● **ACTION ITEM**:
Using the text on Feature Discretization, answer these questions:
1. Which type of unsupervised discretization is the default?
2. Which three data types are allowed for label feature discretization?
3. What was Machine Learning Designer formerly known as?

**** SUPPLIED TEXT

Feature Discretization - Platform For AI - Alibaba Cloud Documentation Center

Feature Discretization is a data preprocessing technique in machine learning used to convert continuous features into discrete features. By applying specific rules or methods (such as equal frequency or equal width), feature discretization divides continuous numerical data into a limited number of discrete intervals or categories, facilitating model handling and analysis. This transformation helps in enhancing the performance of certain algorithms, particularly when dealing with classification problems.

Overview

The Feature Discretization component supports the following types of discretization:

Discretization of dense features that are of numeric data types
Unsupervised discretization such as equal frequency discretization and equal width discretization
Note
The default unsupervised discretization is equal width discretization.
Supervised discretization such as Gini gain-based discretization and entropy gain-based discretization
Note
The data type for label feature discretization must be ENUM, STRING, or BIGINT.
Supervised discretization is used to search for segmentation points based on entropy gains by performing constant traversal. This type of discretization may take a long time to run. The number of bins that are obtained after segmentation is not limited by the value specified by the maxBins parameter.

Configure the component

Method 1: Configure the component on the pipeline page

You can configure the parameters of the Feature Discretization component on the pipeline page of Machine Learning Designer of Machine Learning Platform for AI (PAI). Machine Learning Designer is formerly known as Machine Learning Studio. The following table describes the parameters.

Tab	Parameter	Description
Fields Setting	Discrete Features	The features that require discretization.

********
**** DATA SECTION

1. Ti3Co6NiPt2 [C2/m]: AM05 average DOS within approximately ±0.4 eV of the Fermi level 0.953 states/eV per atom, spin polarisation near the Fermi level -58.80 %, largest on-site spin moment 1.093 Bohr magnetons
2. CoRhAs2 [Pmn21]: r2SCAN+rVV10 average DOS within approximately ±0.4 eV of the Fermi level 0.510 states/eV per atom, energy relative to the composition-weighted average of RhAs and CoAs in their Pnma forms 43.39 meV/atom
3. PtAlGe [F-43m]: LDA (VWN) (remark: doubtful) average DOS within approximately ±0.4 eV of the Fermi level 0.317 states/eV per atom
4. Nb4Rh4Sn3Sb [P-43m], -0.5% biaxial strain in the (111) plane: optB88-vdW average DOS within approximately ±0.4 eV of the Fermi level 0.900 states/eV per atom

********

● **ANSWER BOX**:
1. Equal width discretization.
2. ENUM, STRING, or BIGINT.
3. Machine Learning Studio.